Coal mines get access to Sydney drinking water stocks
A last-minute move from the NSW government has given mining companies access to water in Sydney's drinking water catchment, raising alarm with environmental activists.
In a government gazette sent five days before the NSW parliament was suspended, Water Minister Kevin Anderson gave new allowances to coal mining companies on the Sydney fringe, allowing them to trade water stocks from Sydney's drinking water catchments.
The direction was sent to the Board of Water NSW.
The gazette said it was "necessary ... to give a direction to Water NSW in the public interest" to make a joint application to trade water allocation to specified mining companies in certain circumstances.
The direction covers the Woronora and Metropolitan Special Areas of the Sydney drinking water catchment.

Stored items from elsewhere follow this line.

Simulation summary

(10-10) FrKI2 surface (space group R-3m), 9.0 Å thick by PET-MAD-S 1.6 (machine-learned potential) -> surface energy 0.19 J/m²
(010) ordered Ga0.5Al0.5As0.5Sb0.5 surface (space group Pmm2), 6.3 Å thick by r2SCAN+D4+SOC (remark: doubtful: it includes the strain energy of another functional's geometry) -> surface energy 0.81 J/m²
Y3ZnGa2 (space group P4/mmm), (110) surface, 7.4 Å film by HSE12s (remark: doubtful: it includes the strain energy of another functional's geometry) -> surface energy 1.13 J/m²
(11-20) Ag6Al surface (space group R-3), 3.8 Å thick by MACE-MPA-0 (machine-learned potential) -> surface energy 0.85 J/m²
Ga5NAs4 (space group Imm2), (100) surface, 7.7 Å film by BEEF-vdW (remark: doubtful: it includes the strain energy of another functional's geometry) -> surface energy 0.48 J/m²
(11-20) Ru2PtAg surface (space group R3m), 8.1 Å thick by r²SCAN -> surface energy 2.22 J/m²
(11-20) WC-type ZrSe surface, 21.2 Å thick by LDA (remark: doubtful: it includes the strain energy of another functional's geometry) -> surface energy 1.73 J/m²
(101) La2Zr2O5Te2 surface (space group I4/mmm), 4.1 Å thick by GGA-PBEsol -> surface energy 0.72 J/m²
HfZr2N (space group Cmc21), (100) surface, 8.0 Å film by vdW-DF3-opt1 (remark: doubtful: it includes the strain energy of another functional's geometry) -> surface energy 2.28 J/m²
(001) CrPd4 surface (space group I4/m), 5.8 Å thick by r2SCAN+rVV10 (remark: not the ground state; doubtful: it includes the strain energy of another functional's geometry) -> surface energy 2.03 J/m²
(010) ordered GeSe0.5Te0.5 surface (space group Cm), 10.1 Å thick by vdW-DF3-opt2 (remark: doubtful: it includes the strain energy of another functional's geometry) -> surface energy 0.48 J/m²
(100) In4GaNAs4 surface (space group I-4), 4.5 Å thick by r²SCAN -> surface energy 1.04 J/m²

Environmental activists say the directive was a cynical move before NSW election on March 25 and a shift to an El Nino cycle.
"Coal mines in the catchment have been effectively taking water unlawfully without proper water entitlements for years now," said Nic Clyde, co-ordinator of anti-mining collective Lock the Gate Alliance.
"This is the NSW government rubber-stamping that behaviour and setting up a scheme so they can continue on unimpeded.
"The risk to our water supplies as we start to shift into an El Nino cycle is immense and our precious urban water supplies should not be wasted on destructive coal mines."
Greens MP Cate Faehrmann said Mr Anderson's decision was an acknowledgement of the impact coal mining was having on Sydney's water catchment.
"Yet instead of acting to protect our water supply, they're locking in decades of water loss at a time when we are going to have less water to sustain a growing population," Ms Faehrmann said on Friday.
But Mr Anderson said the decision made sure mines in the Sydney drinking water catchment were required to account for the incidental surface water they take.
WaterNSW will not be required to trade with mines if there is not enough allocation available.
"This is in response to issues raised by the independent expert panel for mining in the catchment during its review of the impact of mining activities in the special areas," he told AAP in a statement.
"It is important these mines account for their water take and pay management charges for this water, just like other water users.
"This reform is something environmental groups and an independent assessment panel have been calling for."
The new trading rule would not impact water supply to Sydney, he said.